**Reading passage:**
*** Block opens ***

Being thankful

Yes, it’s the cliche Thanksgiving post.

As you can see by the total lack of posts this month, it’s been a busy month for me, at work, in class, and even socially (four different out-of-towners visited last week although I only managed to see three). I’m taking a quick break up in Boston for Thanksgiving before I settle into the end-of-term crunch (master’s project, group term project, take-home final, in-class final, master’s project presentation over the next four weeks).

But I do want to take the time to be thankful for all that I have.

I was reading Peak: How Great Companies Get Their Mojo from Maslow on the bus ride last night, and one thing that is apparent is how lucky I am to have all of my basic needs from Maslow’s hierarchy satisfied.

I’ve got a roof over my head, a steady salary, and enough savings to do pretty much whatever I want.

I’ve got great friends and family who support me throughout all of my endeavors (more on that later).

It’s only because I have all of those basic needs satisfied that I can spend time trying to figure out what I really want to do, or who I really want to be, and all of the other self-actualization needs at the top of Maslow’s pyramid. So my angst about what to do with my life is really a testament to having everything else in place, and I am very thankful for that.

I also am constantly gratified that I have the friends and family that I do, who do amazing things and inspire me to do more myself:

  • My parents gave me everything I needed growing up, challenging me to achieve more, and put me through MIT, where I met many of my friends.
  • My sister recently passed her industrial hygienist certification test after studying for months, is currently backpacking around Guatamala, and will be traveling to Southeast Asia in December.
  • The friend that crashed with me last weekend was in town for a fencing tournament, where he came in second, beating half the U.S. Olympic team in the process.
  • Another visiting friend was interviewing for a professor position at Sarah Lawrence.
  • The other visiting friends were Christy and Eric from Instructables, in town for some business meetings as they steadily move towards taking over the world.

And those are just the people I’ve talked to in the past week. I go on and on about my friends because they are truly fantastic. I believe that you can judge people by the company they keep, and I am honored that my friends choose to spend time with me. I would not be the person I am without them.

I’m also thankful to anybody that is reading this post. This blog has been a great place for me to express and organize my thoughts, and I hope that I can continue to deliver posts that are interesting and keep you coming back.

3 thoughts on “Being thankful

  1. There is a post on my LJ at the moment describing the degree to which I covet the Tesla Roadster.

    I don’t particularly care for cars in general, nor do I expect to ever own one of these in particular. More than anything, I’m in love with the idea of the car, and I am just thoroughly enjoying wanting one.

    I am thankful to have that level of detachment from expensive goodies.

    Two days ago I stopped in an open house very near to my apartment in San Francisco. The staging was incredible, and the place itself was breathtaking. I walked from marble tub to Wolf stove to fancy laundry room through artfully appointed hallways, and a different thought stuck with me, one that you refer to in your post and which is the reason I am posting in the first place:

    The only thing I wish I had that I don’t have, the only thing that would make life noticeably better… would be more and better space for guests.

*** Block closes ***

Please list the five things that the post "Being thankful" names in parentheses as part of the "end-of-term crunch".

**Listed records:**

*** Block opens ***

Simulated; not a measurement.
{"series": "an adatom's exchange into the top layer, as the face changes (dopant: Ge; its sublattice: cation sites; crystal: InN; cover: none)", "what_changes": "the face", "about": "These values are gathered from the members' own records, and the series may have further members that aren't given here. A pair of members is compared in the methods that have both. The methods disagree on it if two put it in opposite orders, each by more than any stated margin, and it's otherwise too close to tell if one is within that margin. Signs are counted likewise. A percentage is null where the mean size is within the margin. Agreement between methods doesn't show that they're right.", "quantities": [{"quantity": "the barrier from the lowest earlier minimum on the surface to the saddle, in eV", "methods_and_checks": ["Plane-wave PAW DFT on slabs in the DFT code, with no zero-point terms. A learned potential proposed the structures, r²SCAN+rVV10 converged them, and any other method is a single point on those. This sort of step hasn't been checked against measurements. Where 19 of our saddles' energies from the gas were set against experiments, mostly for small molecules on silicon and metals, r²SCAN+rVV10 was off by 0.38 eV on average (76% of their mean size), and too low in 18. On the same structures the error was 0.30 eV (59%) in rev-vdW-DF2, 0.28 eV (56%) in RPBE. RPBE has no dispersion term, so can put a state that dispersion binds, as it does a large adsorbed molecule, far too high. The methods' agreement is therefore also counted without it."], "members": [{"member": "(10-10)", "note": "Its displaced atom needn't end in its lowest place, which can lie up to about 1 eV lower.", "r²SCAN+rVV10": 0.69, "HSE06-D3(BJ)": 0.78, "rev-vdW-DF2": 0.63, "RPBE": 0.7}, {"member": "(11-20)", "note": "Its displaced atom needn't end in its lowest place, which can lie up to about 1 eV lower.", "r²SCAN+rVV10": 0.76, "HSE06-D3(BJ)": 0.78, "rev-vdW-DF2": 0.68, "RPBE": 0.64}], "agreement": {"margin": 0.03, "all methods but RPBE": {"on_each_member's_sign": {"agree": 2, "disagree": 0}, "on_each_pair's_order": {"agree": 0, "disagree": 0, "too_close_to_tell": 1}}, "all methods": {"on_each_member's_sign": {"agree": 2, "disagree": 0}, "on_each_pair's_order": {"agree": 0, "disagree": 1}}, "HSE06-D3(BJ) against r²SCAN+rVV10": {"on_each_member's_sign": {"agree": 2, "disagree": 0}, "on_each_pair's_order": {"agree": 0, "disagree": 0, "too_close_to_tell": 1}, "mean_difference": 0.055, "mean_absolute_difference_as_percent_of_the_mean_size": 7.6, "mean_absolute_difference_in_changes_between_members_as_percent_of_their_mean_size": 100.0}, "rev-vdW-DF2 against r²SCAN+rVV10": {"on_each_member's_sign": {"agree": 2, "disagree": 0}, "on_each_pair's_order": {"agree": 1, "disagree": 0}, "mean_difference": -0.07, "mean_absolute_difference_as_percent_of_the_mean_size": 9.7, "mean_absolute_difference_in_changes_between_members_as_percent_of_their_mean_size": 28.6}, "RPBE against r²SCAN+rVV10": {"on_each_member's_sign": {"agree": 2, "disagree": 0}, "on_each_pair's_order": {"agree": 0, "disagree": 1}, "mean_difference": -0.055, "mean_absolute_difference_as_percent_of_the_mean_size": 9.0, "mean_absolute_difference_in_changes_between_members_as_percent_of_their_mean_size": 185.7}}}, {"quantity": "the largest rise on the whole way from the reactants to the products, any desorption included, in eV", "methods_and_checks": ["Plane-wave PAW DFT on slabs in the DFT code, with no zero-point terms. A learned potential proposed the structures, r²SCAN+rVV10 converged them, and any other method is a single point on those. This sort of step hasn't been checked against measurements. Where 19 of our saddles' energies from the gas were set against experiments, mostly for small molecules on silicon and metals, r²SCAN+rVV10 was off by 0.38 eV on average (76% of their mean size), and too low in 18. On the same structures the error was 0.30 eV (59%) in rev-vdW-DF2, 0.28 eV (56%) in RPBE. RPBE has no dispersion term, so can put a state that dispersion binds, as it does a large adsorbed molecule, far too high. The methods' agreement is therefore also counted without it."], "members": [{"member": "(10-10)", "note": "Its displaced atom needn't end in its lowest place, which can lie up to about 1 eV lower.", "r²SCAN+rVV10": 0.69, "HSE06-D3(BJ)": 0.78, "rev-vdW-DF2": 0.63, "RPBE": 0.7}, {"member": "(11-20)", "note": "Its displaced atom needn't end in its lowest place, which can lie up to about 1 eV lower.", "r²SCAN+rVV10": 0.76, "HSE06-D3(BJ)": 0.78, "rev-vdW-DF2": 0.68, "RPBE": 0.64}], "agreement": {"margin": 0.03, "all methods but RPBE": {"on_each_member's_sign": {"agree": 2, "disagree": 0}, "on_each_pair's_order": {"agree": 0, "disagree": 0, "too_close_to_tell": 1}}, "all methods": {"on_each_member's_sign": {"agree": 2, "disagree": 0}, "on_each_pair's_order": {"agree": 0, "disagree": 1}}, "HSE06-D3(BJ) against r²SCAN+rVV10": {"on_each_member's_sign": {"agree": 2, "disagree": 0}, "on_each_pair's_order": {"agree": 0, "disagree": 0, "too_close_to_tell": 1}, "mean_difference": 0.055, "mean_absolute_difference_as_percent_of_the_mean_size": 7.6, "mean_absolute_difference_in_changes_between_members_as_percent_of_their_mean_size": 100.0}, "rev-vdW-DF2 against r²SCAN+rVV10": {"on_each_member's_sign": {"agree": 2, "disagree": 0}, "on_each_pair's_order": {"agree": 1, "disagree": 0}, "mean_difference": -0.07, "mean_absolute_difference_as_percent_of_the_mean_size": 9.7, "mean_absolute_difference_in_changes_between_members_as_percent_of_their_mean_size": 28.6}, "RPBE against r²SCAN+rVV10": {"on_each_member's_sign": {"agree": 2, "disagree": 0}, "on_each_pair's_order": {"agree": 0, "disagree": 1}, "mean_difference": -0.055, "mean_absolute_difference_as_percent_of_the_mean_size": 9.0, "mean_absolute_difference_in_changes_between_members_as_percent_of_their_mean_size": 185.7}}}, {"quantity": "the reaction energy, in eV", "methods_and_checks": ["Plane-wave PAW DFT on slabs in the DFT code, with no zero-point terms. A learned potential proposed the structures, r²SCAN+rVV10 converged them, and any other method is a single point on those. This sort of step hasn't been checked against measurements. Where 19 of our saddles' energies from the gas were set against experiments, mostly for small molecules on silicon and metals, r²SCAN+rVV10 was off by 0.38 eV on average (76% of their mean size), and too low in 18. On the same structures the error was 0.30 eV (59%) in rev-vdW-DF2, 0.28 eV (56%) in RPBE. RPBE has no dispersion term, so can put a state that dispersion binds, as it does a large adsorbed molecule, far too high. The methods' agreement is therefore also counted without it."], "members": [{"member": "(10-10)", "note": "Its displaced atom needn't end in its lowest place, which can lie up to about 1 eV lower.", "r²SCAN+rVV10": -1.01, "HSE06-D3(BJ)": -1.04, "rev-vdW-DF2": -1.11, "RPBE": -1.12}, {"member": "(11-20)", "note": "Its displaced atom needn't end in its lowest place, which can lie up to about 1 eV lower.", "r²SCAN+rVV10": -1.38, "HSE06-D3(BJ)": -1.46, "rev-vdW-DF2": -1.33, "RPBE": -1.31}], "agreement": {"margin": 0.03, "all methods but RPBE": {"on_each_member's_sign": {"agree": 2, "disagree": 0}, "on_each_pair's_order": {"agree": 1, "disagree": 0}}, "all methods": {"on_each_member's_sign": {"agree": 2, "disagree": 0}, "on_each_pair's_order": {"agree": 1, "disagree": 0}}, "HSE06-D3(BJ) against r²SCAN+rVV10": {"on_each_member's_sign": {"agree": 2, "disagree": 0}, "on_each_pair's_order": {"agree": 1, "disagree": 0}, "mean_difference": -0.055, "mean_absolute_difference_as_percent_of_the_mean_size": 4.6, "mean_absolute_difference_in_changes_between_members_as_percent_of_their_mean_size": 13.5}, "rev-vdW-DF2 against r²SCAN+rVV10": {"on_each_member's_sign": {"agree": 2, "disagree": 0}, "on_each_pair's_order": {"agree": 1, "disagree": 0}, "mean_difference": -0.025, "mean_absolute_difference_as_percent_of_the_mean_size": 6.3, "mean_absolute_difference_in_changes_between_members_as_percent_of_their_mean_size": 40.5}, "RPBE against r²SCAN+rVV10": {"on_each_member's_sign": {"agree": 2, "disagree": 0}, "on_each_pair's_order": {"agree": 1, "disagree": 0}, "mean_difference": -0.02, "mean_absolute_difference_as_percent_of_the_mean_size": 7.5, "mean_absolute_difference_in_changes_between_members_as_percent_of_their_mean_size": 48.6}}}]}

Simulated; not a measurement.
{"formula": "Sc2IrGa", "space_group": "P4/mmm", "property": "electron–phonon coupling and superconductivity", "method": {"name": "An attempt at harmonic phonons and their coupling to the electrons by linear response in r²SCAN, without spin–orbit coupling", "program": "dft", "known_error": "In our tests, several metals that have been made had an imaginary phonon in PBEsol, and of the 48 that didn't, three had one in r²SCAN."}, "caution": "The crystal's structure or ground state is in some doubt; see the notes after the results.", "structure": {"cell": {"a": 3.264, "c": 6.613}, "sites": [["Sc", "2g", 0, 0, 0.2389], ["Ir", "1c", 0.5, 0.5, 0], ["Ga", "1d", 0.5, 0.5, 0.5]], "relaxed_in": "r²SCAN", "starting_structure": "a calculated one from the Open Quantum Materials Database"}, "values": {"electron_phonon_coupling_lambda": null, "superconducting_temperature_K": null}, "ground_state": {"method": "r²SCAN", "program": "dft", "energy_above_hull_meV_per_atom": 15, "magnetic_order": "none"}, "notes_on_the_results": {"notes": ["No value is given. In r²SCAN it has an imaginary harmonic phonon, of 3.2i meV at q = (0.5, 0, 0) in the reciprocal axes of the cell that is given. The crystal may distort, or be held by its atoms' own motion, or the functional may be wrong. A mode this small can also come from too few k-points. In that phonon, Ir has 41% of the atoms' mean square displacement, Ga 39% and Sc 19%. That displacement is 81% along c and 19% in the plane of a and b. Of the mean square motion between Ir and its nearest neighbours (Sc), 6% is along the bonds and the rest across them. There were 2 runs, in which the phonons' mesh, the k-points and the Fermi surface's mesh stood for supercells of the following widths. At 12, 35 and 95 Å, some phonons came out imaginary between the calculated wavevectors. At 13, 39 and 117 Å, a calculated phonon was imaginary, at 3.2i meV. Spin–orbit coupling is left out, which may matter with Ir.", "The remaining notes are on the crystal's structure and ground state.", "Learned potentials relaxed some other structures of this formula and put them higher, and DFT didn't calculate them, so one may still be lower."]}, "run_times": {"this_property": ["r²SCAN single point (4 atoms, 128 k-points): 3 s on 4 vCPUs (Intel Xeon Platinum 8488C).", "r²SCAN relaxation, 2 runs (4 atoms, 4 steps): 5 s (512 k-points) and 23 s (2,800 k-points) on 4 vCPUs.", "r²SCAN DFPT electron–phonon coupling with its ground state, Boltzmann resistivity and Eliashberg equations, completed despite an imaginary phonon (4 atoms, 486 k-points, 18-point q-mesh, 9,216-point fine k- and q-mesh): 44 min on 16 vCPUs (Intel Xeon).", "r²SCAN DFPT electron–phonon coupling with its ground state, Boltzmann resistivity and Eliashberg equations, stopped early after an imaginary phonon (4 atoms, 864 k-points, 32-point q-mesh): 94 s on 60 vCPUs (Intel Xeon).", "Together these used 13 vCPU-hours."]}}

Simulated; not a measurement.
{"material": "A free film of rock salt (Fm-3m) MgO with (100) faces, 8 layers of cations thick, in a 2×2 cell, at its crystal's own lattice, with 2 × (H2O taken up) on each face of the cell", "series": ["A free film of rock salt (Fm-3m) MgO with (100) faces, 8 layers of cations thick, in a 2×2 cell, at its crystal's own lattice, with n × (H2O taken up) on each face of the cell. What changes is the number n.", "A free film of rock salt (Fm-3m) MgO with (100) faces, 8 layers of cations thick, in a 2×2 cell, at its crystal's own lattice, with both faces ended alike. What changes is the ending.", "A free film of a compound in the phase rock salt (Fm-3m) with (100) faces, 8 layers of cations thick, in a 2×2 cell, at its crystal's own lattice, with 2 × (H2O taken up) on each face of the cell. What changes is the compound."], "method": "Plane-wave PAW DFT in VASP 6.6.1, with static nuclei and a 600 eV cutoff, on a neutral periodic film of Mg32O36H8 with 14 Å of vacuum and a dipole correction. It was cut from the crystal's r²SCAN+rVV10 structure (indexed on a cell of 4.187, 4.187 and 4.187 Å at 90.0°, 90.0° and 90.0°), with a face of 5.921 × 5.921 Å at 90.0°. Energies are on a 2×2 k-mesh that is shifted off Γ. Levels are on a 3×3 one with Γ, which can miss a band's edge, and so are HSE06's energies, as differences from r²SCAN+rVV10's. One-shot HSE06 is HSE06's energy and levels on r²SCAN+rVV10's orbitals, without self-consistency. There is no vibrational energy, substrate or electrode. The learned potential PET-MAD, with an electrostatic term of ours, relaxed 346 arrangements of a face on 1 cut between the layers of cations, with the inside held, and then 32 whole films. With its steps, r²SCAN+rVV10 relaxed 3 structures, and this is the lowest that keeps the phase. The others ended +0.05 and +0.06 eV from it. No larger cell was searched, and no other phase unless the film fell into it. Every atom was free, with no symmetry. The other functionals' values are single points on that structure and on its crystal's. By our own marks, a film keeps its phase if at most a twentieth of its middle layers' bonds break, as few are new, and as vectors they lie within 0.35 Å of the crystal's on average.", "known_errors": ["r²SCAN+rVV10's adsorption energies of water, with no vibrations, against 10 heats measured on oxides' powders: 39% off on average (our mark is 25%), and 10 are too large in size; the changes between them are 60% off (mark 50%), and 26 of 33 go the right way. This missed our marks.", "r²SCAN+rVV10's adsorption energies of water and ammonia, with no vibrations, against 6 from thermal desorption off single faces of TiO2 and MgO: 24% off on average (our mark is 25%), and 5 are too large in size; the changes between them are 40% off (mark 50%), and 6 of 6 go the right way. This met our marks.", "r²SCAN+rVV10's surface energies with water, against 7 measured on powders: 62% off on average (our mark is 25%), and 0 are too large in size; the changes between them are 92% off (mark 50%), and 14 of 17 go the right way. This missed our marks.", "The crystals' ionisation energies in HSE06, one-shot or self-consistent, against 9 from photoemission on oxides and GaN: 7% off on average (our mark is 10%), and 3 are too large in size; the changes between them are 71% off (mark 50%), and 24 of 27 go the right way. This missed our marks.", "A search with twice the effort, from another seed, found a lower form, by over 0.02 J/m², in 4 of 34 films with an ending or moved ions that keep their phase. The largest gain was 0.09 J/m², or 8% of their mean surface energy.", "With hydrogen on the faces, the levels depend on which of several nearly tied arrangements is lowest. In 33 of our first 94 watered films with several forms, those within 0.1 eV of each other differed by over 0.5 eV in the vacuum's step, and by up to 1.9 eV, or 30% of an ionisation energy.", "In PBEsol, Quantum ESPRESSO's energies for each area differ from VASP's by 1.1% on average, in 77 of our bare films.", "On average over the 12 of our bare MgO films that had both, one-shot HSE06 differs from self-consistent HSE06 by 0.3% in the energy for each area, +0.18 eV (+3.1%) in the ionisation energy and +0.05 eV (+1.3%) in the gap."], "thickness_at_the_crystal's_density_nm": 1.67, "r²SCAN+rVV10_phase": "Of the 144 bonds that its middle has as cut, it has broken 0, and it has made 0 new. As vectors they lie 0.01 Å from the crystal's. The coordination there is 6.0. So it keeps its phase.", "energies": {"about": "The film's energy over that of its crystal and the gases, for the area of its two faces, so it's their mean. The cell takes up 4 H2O, as free molecules at 0 K.", "surface_energy_J_per_m2": {"r²SCAN+rVV10": 0.536, "r²SCAN": 0.451, "PBEsol": 0.35, "LDA": 0.272, "one-shot HSE06": 0.472, "spread_as_percent_of_the_main_value": 49}, "the_compound's_usual_phase": "rock salt (Fm-3m)", "the_film's_energy_over_that_phase's_crystal_and_the_gases_meV_per_cation": {"r²SCAN+rVV10": 73.3, "r²SCAN": 61.6, "PBEsol": 47.8, "LDA": 37.3, "one-shot HSE06": 64.6}, "coverage": "5.70 × (H2O taken up) per nm²", "energy_of_the_change_from_the_bare_film_eV": {"for": "each (H2O taken up)", "r²SCAN+rVV10": -0.818, "r²SCAN": -0.707, "PBEsol": -0.712, "LDA": -1.008, "one-shot HSE06": -0.556, "methods_agree_on_the_sign": "yes"}}, "r²SCAN+rVV10_stress": {"about": "The film's stress beyond its crystal's, as the mean of its two faces. It's positive where a face would shrink, and x is along the cell's first axis.", "surface_stress_N_per_m": {"xx": 2.7, "yy": 2.23, "xy": 0.0}}, "levels_eV": {"the_top's_vacuum_over_the_bottom's": {"r²SCAN+rVV10": -0.01, "r²SCAN": -0.01, "PBEsol": -0.01, "LDA": -0.01}, "about_the_edges": "Against the vacuum beside each face. The film's own edges are its last filled and first empty levels, wherever in the film they lie. The crystal's edges are those of the bulk, placed by the mean potential at the middle layers' cations, so they leave out surface states and confinement.", "the_film's_own_edges": {"r²SCAN+rVV10": {"top": {"ionisation_energy": 5.66, "electron_affinity": 1.44}, "bottom": {"ionisation_energy": 5.67, "electron_affinity": 1.45}, "gap": 4.22}, "one-shot HSE06": {"top": {"ionisation_energy": 6.45, "electron_affinity": 1.32}, "bottom": {"ionisation_energy": 6.46, "electron_affinity": 1.33}, "gap": 5.13}}, "the_crystal's_edges": {"r²SCAN+rVV10": {"top": {"ionisation_energy": 5.64, "electron_affinity": -0.11}, "bottom": {"ionisation_energy": 5.65, "electron_affinity": -0.1}, "gap": 5.75}, "one-shot HSE06": {"top": {"ionisation_energy": 6.42, "electron_affinity": -0.18}, "bottom": {"ionisation_energy": 6.43, "electron_affinity": -0.17}, "gap": 6.6}}, "change_in_the_crystal's_ionisation_energy_from_the_bare_film_as_the_faces'_mean": {"r²SCAN+rVV10": 0.18, "one-shot HSE06": 0.18, "methods_agree_on_the_sign": "yes"}}, "r²SCAN+rVV10_structure": {"about": "Coordinations are Hoppe's effective ones, with their weighted bond lengths. An anion's charge is Bader's, with its hydrogens'. A face's anions are those down to 1.2 Å under its outer layer of cations.", "space_group_within_0.05_A": "P1", "its_cut_leaves_two_like_faces": true, "the_crystal": {"coordination": 6.0, "bond_A": 2.093, "bader_charge_e": 1.67, "anions": ["4 O on 6 cations at 2.09 Å, -1.67 e"]}, "layers_of_cations_from_the_top": {"coordination": [5.5, 6.0, 6.0, 6.0, 6.0, 6.0, 6.0, 5.5], "bond_A": [2.101, 2.096, 2.093, 2.093, 2.093, 2.093, 2.096, 2.101], "bader_charge_e": [1.68, 1.67, 1.67, 1.67, 1.67, 1.67, 1.67, 1.68]}, "spacings_between_them_A": [2.083, 2.096, 2.093, 2.092, 2.093, 2.095, 2.083], "their_changes_from_the_crystal's_percent": [-0.5, 0.1, 0.0, -0.1, 0.0, 0.1, -0.5], "each_face's_anions_and_any_foreign_ones_inside": {"top": ["4 O on 5 cations at 2.10 Å, -1.65 e", "2 OH2 on 1 cation at 2.21 Å, -0.05 e"], "bottom": ["4 O on 5 cations at 2.10 Å, -1.65 e", "2 OH2 on 1 cation at 2.21 Å, -0.05 e"]}, "cell_A": [[5.921, 0.0, 0.0], [0.0, 5.921, 0.0], [0.0, 0.0, 33.7]], "fractional_positions": {"H": "0.8260 0.9531 0.7916; 0.3260 0.0488 0.7915; 0.3402 0.8303 0.7675; 0.8401 0.1712 0.7675; 0.0899 0.5789 0.2330; 0.5898 0.9205 0.2328; 0.5751 0.7024 0.2087; 0.0755 0.7954 0.2084", "O": "0.4361 0.9411 0.7819; 0.9360 0.0607 0.7819; 0.2527 0.7449 0.7190; 0.7527 0.2563 0.7190; 0.7530 0.7478 0.7173; 0.2529 0.2534 0.7173; 0.5038 0.0011 0.6557; 0.0038 0.0003 0.6557; 0.0035 0.5007 0.6549; 0.5035 0.5007 0.6549; 0.7536 0.2503 0.5933; 0.2536 0.7511 0.5933; 0.2534 0.2503 0.5933; 0.7535 0.7511 0.5933; 0.5034 0.5007 0.5312; 0.0034 0.5007 0.5312; 0.5034 0.0008 0.5311; 0.0034 0.0007 0.5311; 0.7533 0.7507 0.4691; 0.2534 0.7507 0.4691; 0.2533 0.2507 0.4690; 0.7534 0.2508 0.4690; 0.0033 0.0002 0.4070; 0.5034 0.5011 0.4070; 0.5035 0.0002 0.4069; 0.0035 0.5011 0.4069; 0.2534 0.2506 0.3453; 0.7534 0.2505 0.3453; 0.7537 0.7502 0.3445; 0.2537 0.7510 0.3445; 0.5028 0.4976 0.2830; 0.0029 0.0032 0.2830; 0.0026 0.4947 0.2813; 0.5027 0.0061 0.2812; 0.6854 0.8098 0.2183; 0.1857 0.6887 0.2183", "Mg": "0.0065 0.9965 0.7186; 0.5064 0.0047 0.7186; 0.0038 0.5008 0.7159; 0.5038 0.5004 0.7159; 0.7534 0.7519 0.6556; 0.2534 0.2495 0.6556; 0.7540 0.2498 0.6553; 0.2540 0.7516 0.6553; 0.5035 0.0008 0.5933; 0.0035 0.0006 0.5933; 0.5035 0.5007 0.5932; 0.0035 0.5008 0.5932; 0.7533 0.7508 0.5312; 0.2534 0.2506 0.5312; 0.2534 0.7508 0.5311; 0.7534 0.2506 0.5311; 0.0033 0.5008 0.4691; 0.5033 0.0006 0.4691; 0.5033 0.5008 0.4691; 0.0033 0.0006 0.4691; 0.2533 0.2506 0.4070; 0.7533 0.2507 0.4070; 0.7534 0.7506 0.4069; 0.2534 0.7507 0.4069; 0.5039 0.9996 0.3449; 0.0040 0.5015 0.3449; 0.0033 0.9994 0.3447; 0.5033 0.5017 0.3447; 0.2537 0.2501 0.2843; 0.7537 0.2506 0.2843; 0.7564 0.7463 0.2816; 0.2563 0.7546 0.2816"}}, "run_times": ["a crystal's r²SCAN+rVV10 relaxation in VASP, with steps from PET-MAD (2 atoms): 89 s on 8 vCPUs (AMD EPYC).", "a search of the faces with the learned potential PET-MAD, 4 runs (16 to 76 atoms): 85 to 657 s each on 16 vCPUs (AMD EPYC, Intel Xeon).", "a film's r²SCAN+rVV10 relaxation in VASP, with steps from PET-MAD (16 atoms): 178 s on 16 vCPUs (AMD EPYC).", "a film's r²SCAN+rVV10 relaxation in VASP, with steps from PET-MAD, 3 runs (76 atoms): 319 to 827 s each on 32 vCPUs (AMD EPYC, Intel Xeon).", "a film's single points in VASP, in r²SCAN+rVV10, r²SCAN, PBEsol and the LDA, with Bader's charges by critic2 (76 atoms): 835 s on 32 vCPUs (AMD EPYC).", "a film's one-shot HSE06 single point in VASP, after one in r²SCAN+rVV10 (76 atoms): 755 s on 32 vCPUs (AMD EPYC).", "a crystal's single points in VASP, in r²SCAN+rVV10, r²SCAN, PBEsol and the LDA, with Bader's charges by critic2, 3 runs (2 to 8 atoms): 55 to 168 s each on 8 vCPUs (AMD EPYC).", "a crystal's one-shot HSE06 single point in VASP, after one in r²SCAN+rVV10, 3 runs (2 to 8 atoms): 62 to 173 s each on 8 vCPUs (AMD EPYC).", "a film's single points in VASP, in r²SCAN+rVV10, r²SCAN, PBEsol and the LDA, with Bader's charges by critic2 (16 atoms): 164 s on 16 vCPUs (AMD EPYC).", "a film's one-shot HSE06 single point in VASP, after one in r²SCAN+rVV10 (16 atoms): 203 s on 16 vCPUs (AMD EPYC).", "a molecule's r²SCAN+rVV10 relaxation in VASP, and its single points in the other functionals (3 atoms): 457 s on 16 vCPUs (AMD EPYC)."]}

*** Block closes ***

**Task result:**
- master's project
- group term project
- take-home final
- in-class final
- master's project presentation